What is being asked: Where does "measured" appear in the data? Return each line that holds it.

Stored data:
—————
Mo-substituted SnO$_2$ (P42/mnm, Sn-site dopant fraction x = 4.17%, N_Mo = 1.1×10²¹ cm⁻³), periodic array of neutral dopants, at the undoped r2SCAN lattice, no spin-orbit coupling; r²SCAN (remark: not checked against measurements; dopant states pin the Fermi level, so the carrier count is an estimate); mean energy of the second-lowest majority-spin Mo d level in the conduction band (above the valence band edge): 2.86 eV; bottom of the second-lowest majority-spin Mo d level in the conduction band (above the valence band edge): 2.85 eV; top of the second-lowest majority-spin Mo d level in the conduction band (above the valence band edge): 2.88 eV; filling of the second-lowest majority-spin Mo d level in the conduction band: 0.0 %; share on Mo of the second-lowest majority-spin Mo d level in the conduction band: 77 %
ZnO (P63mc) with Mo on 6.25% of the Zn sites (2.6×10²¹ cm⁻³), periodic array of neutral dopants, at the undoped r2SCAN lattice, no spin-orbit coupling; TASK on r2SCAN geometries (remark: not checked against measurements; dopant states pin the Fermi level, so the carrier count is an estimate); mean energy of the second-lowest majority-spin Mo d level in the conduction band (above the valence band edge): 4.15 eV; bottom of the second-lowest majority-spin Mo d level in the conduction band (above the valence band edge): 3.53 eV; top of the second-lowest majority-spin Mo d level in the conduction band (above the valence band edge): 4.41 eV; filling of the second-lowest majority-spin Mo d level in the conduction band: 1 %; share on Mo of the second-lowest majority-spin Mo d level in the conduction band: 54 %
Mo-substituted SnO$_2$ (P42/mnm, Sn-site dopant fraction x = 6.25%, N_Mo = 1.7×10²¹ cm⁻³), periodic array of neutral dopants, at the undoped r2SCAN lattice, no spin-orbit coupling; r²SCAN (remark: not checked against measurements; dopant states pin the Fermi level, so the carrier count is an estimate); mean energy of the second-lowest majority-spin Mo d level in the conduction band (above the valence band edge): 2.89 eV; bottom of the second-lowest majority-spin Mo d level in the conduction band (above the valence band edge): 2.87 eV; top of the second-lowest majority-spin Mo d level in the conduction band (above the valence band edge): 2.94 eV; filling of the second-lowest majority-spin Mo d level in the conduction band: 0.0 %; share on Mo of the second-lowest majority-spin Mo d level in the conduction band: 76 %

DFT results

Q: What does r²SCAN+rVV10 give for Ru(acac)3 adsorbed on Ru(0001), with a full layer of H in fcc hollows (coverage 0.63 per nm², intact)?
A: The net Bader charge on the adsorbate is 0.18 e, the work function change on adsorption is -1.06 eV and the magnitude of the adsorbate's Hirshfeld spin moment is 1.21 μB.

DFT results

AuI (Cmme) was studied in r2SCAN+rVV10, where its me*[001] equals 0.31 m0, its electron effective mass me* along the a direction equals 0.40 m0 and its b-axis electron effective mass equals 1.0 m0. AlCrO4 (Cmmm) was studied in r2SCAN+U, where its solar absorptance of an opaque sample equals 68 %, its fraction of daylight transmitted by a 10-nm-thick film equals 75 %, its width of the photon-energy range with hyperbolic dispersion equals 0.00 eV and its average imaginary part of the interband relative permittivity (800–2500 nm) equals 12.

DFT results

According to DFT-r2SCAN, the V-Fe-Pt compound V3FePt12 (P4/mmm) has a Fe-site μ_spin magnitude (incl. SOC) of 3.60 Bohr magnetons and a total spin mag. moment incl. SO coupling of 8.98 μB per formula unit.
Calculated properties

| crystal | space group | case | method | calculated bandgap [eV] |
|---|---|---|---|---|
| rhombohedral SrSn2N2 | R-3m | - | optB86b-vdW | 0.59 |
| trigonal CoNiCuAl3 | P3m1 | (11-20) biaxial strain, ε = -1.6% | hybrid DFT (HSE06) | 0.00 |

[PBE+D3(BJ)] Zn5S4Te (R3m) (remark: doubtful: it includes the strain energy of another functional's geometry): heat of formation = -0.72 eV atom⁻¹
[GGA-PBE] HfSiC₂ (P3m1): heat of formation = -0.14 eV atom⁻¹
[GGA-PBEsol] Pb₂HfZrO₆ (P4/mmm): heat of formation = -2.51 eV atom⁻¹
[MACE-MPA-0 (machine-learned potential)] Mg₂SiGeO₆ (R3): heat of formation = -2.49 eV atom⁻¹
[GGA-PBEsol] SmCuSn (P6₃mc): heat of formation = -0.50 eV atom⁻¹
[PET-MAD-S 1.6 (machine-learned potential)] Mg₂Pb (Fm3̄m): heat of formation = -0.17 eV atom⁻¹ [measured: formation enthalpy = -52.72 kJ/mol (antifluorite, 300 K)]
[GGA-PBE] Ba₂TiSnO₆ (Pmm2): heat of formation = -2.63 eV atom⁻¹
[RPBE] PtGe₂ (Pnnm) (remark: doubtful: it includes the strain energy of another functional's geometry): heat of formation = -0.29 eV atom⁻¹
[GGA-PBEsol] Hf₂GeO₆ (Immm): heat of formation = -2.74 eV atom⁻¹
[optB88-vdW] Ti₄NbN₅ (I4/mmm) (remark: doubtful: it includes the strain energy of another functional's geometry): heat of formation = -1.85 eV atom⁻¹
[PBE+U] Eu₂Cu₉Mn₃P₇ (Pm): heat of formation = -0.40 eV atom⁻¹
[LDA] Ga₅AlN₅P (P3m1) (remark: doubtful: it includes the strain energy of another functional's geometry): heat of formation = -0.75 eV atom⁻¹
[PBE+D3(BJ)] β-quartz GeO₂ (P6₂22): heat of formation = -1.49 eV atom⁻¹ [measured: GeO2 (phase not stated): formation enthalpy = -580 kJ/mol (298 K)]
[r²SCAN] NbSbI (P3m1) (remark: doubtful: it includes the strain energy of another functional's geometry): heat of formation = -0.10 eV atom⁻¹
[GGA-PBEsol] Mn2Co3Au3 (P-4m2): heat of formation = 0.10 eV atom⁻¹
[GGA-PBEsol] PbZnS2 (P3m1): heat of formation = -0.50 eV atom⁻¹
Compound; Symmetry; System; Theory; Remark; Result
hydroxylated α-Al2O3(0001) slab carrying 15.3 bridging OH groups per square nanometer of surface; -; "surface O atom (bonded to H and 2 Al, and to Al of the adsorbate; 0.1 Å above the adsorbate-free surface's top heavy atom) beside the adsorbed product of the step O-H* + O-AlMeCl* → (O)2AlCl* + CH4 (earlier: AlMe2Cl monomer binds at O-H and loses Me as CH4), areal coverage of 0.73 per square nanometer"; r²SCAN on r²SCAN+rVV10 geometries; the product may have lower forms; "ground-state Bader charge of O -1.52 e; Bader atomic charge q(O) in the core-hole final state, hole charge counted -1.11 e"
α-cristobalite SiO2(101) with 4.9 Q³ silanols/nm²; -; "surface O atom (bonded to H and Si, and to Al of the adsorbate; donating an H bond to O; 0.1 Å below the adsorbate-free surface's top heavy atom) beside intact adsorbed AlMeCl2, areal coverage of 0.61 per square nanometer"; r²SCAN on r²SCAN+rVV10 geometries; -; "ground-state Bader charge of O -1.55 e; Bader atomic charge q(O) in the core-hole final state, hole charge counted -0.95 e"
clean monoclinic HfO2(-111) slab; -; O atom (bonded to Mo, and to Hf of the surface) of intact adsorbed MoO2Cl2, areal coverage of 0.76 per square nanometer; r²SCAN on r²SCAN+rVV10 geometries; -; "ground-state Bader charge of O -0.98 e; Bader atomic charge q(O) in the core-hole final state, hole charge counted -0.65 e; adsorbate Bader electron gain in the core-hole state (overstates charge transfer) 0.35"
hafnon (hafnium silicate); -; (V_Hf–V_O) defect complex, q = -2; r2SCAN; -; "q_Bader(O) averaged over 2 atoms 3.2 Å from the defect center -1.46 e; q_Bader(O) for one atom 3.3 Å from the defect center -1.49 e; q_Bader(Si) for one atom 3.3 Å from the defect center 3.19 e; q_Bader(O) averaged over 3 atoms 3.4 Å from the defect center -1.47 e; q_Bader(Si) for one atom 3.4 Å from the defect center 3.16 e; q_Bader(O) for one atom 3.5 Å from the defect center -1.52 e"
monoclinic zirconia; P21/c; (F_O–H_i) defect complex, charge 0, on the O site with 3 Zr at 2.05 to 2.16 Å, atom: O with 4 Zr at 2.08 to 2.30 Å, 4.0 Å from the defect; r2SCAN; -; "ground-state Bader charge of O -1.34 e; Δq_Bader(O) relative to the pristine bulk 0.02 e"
—————
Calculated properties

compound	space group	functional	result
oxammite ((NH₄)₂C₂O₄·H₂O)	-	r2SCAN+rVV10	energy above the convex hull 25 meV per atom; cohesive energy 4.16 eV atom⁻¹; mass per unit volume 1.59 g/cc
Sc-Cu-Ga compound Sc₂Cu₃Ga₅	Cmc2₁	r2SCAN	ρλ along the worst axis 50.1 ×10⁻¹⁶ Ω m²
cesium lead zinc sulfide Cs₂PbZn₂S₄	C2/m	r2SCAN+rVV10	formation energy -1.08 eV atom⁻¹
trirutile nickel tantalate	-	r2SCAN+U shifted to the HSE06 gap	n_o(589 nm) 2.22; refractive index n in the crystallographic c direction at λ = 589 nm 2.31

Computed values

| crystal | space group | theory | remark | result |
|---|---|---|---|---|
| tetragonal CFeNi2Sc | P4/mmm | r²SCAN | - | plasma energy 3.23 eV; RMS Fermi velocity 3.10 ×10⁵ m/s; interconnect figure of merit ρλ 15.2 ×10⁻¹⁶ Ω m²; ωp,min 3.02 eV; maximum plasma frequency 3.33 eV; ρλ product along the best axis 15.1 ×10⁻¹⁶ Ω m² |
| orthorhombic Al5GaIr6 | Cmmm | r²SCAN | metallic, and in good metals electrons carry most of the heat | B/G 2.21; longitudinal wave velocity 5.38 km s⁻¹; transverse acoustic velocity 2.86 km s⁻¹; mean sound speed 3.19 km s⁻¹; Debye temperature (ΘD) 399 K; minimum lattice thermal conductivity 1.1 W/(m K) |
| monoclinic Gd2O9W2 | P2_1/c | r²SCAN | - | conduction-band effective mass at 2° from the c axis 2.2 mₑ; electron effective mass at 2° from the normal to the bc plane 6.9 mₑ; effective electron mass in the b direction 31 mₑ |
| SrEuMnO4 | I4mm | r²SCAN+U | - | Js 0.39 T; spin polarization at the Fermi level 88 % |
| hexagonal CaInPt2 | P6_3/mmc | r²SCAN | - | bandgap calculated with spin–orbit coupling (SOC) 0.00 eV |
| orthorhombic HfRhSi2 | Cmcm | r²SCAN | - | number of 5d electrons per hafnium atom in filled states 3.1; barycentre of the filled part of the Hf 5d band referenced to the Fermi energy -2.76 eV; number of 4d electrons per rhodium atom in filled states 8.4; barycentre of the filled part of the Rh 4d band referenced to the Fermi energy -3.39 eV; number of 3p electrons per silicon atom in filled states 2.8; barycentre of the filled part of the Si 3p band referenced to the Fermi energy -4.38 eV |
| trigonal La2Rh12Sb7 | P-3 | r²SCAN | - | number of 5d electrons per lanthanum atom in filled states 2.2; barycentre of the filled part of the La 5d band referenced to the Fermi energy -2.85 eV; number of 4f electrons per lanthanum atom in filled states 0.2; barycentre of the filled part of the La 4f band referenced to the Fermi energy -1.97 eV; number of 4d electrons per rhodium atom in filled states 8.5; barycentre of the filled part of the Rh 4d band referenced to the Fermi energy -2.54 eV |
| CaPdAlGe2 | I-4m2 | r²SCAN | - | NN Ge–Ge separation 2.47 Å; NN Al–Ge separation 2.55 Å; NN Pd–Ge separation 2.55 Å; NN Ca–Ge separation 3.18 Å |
—————
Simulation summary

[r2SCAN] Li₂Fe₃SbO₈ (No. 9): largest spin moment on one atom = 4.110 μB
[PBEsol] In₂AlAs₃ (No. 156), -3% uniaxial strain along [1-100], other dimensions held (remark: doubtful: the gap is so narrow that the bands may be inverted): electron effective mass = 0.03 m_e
—————
Answer area:
[PET-MAD-S 1.6 (machine-learned potential)] Mg₂Pb (Fm3̄m): heat of formation = -0.17 eV atom⁻¹ [measured: formation enthalpy = -52.72 kJ/mol (antifluorite, 300 K)]
[PBE+D3(BJ)] β-quartz GeO₂ (P6₂22): heat of formation = -1.49 eV atom⁻¹ [measured: GeO2 (phase not stated): formation enthalpy = -580 kJ/mol (298 K)]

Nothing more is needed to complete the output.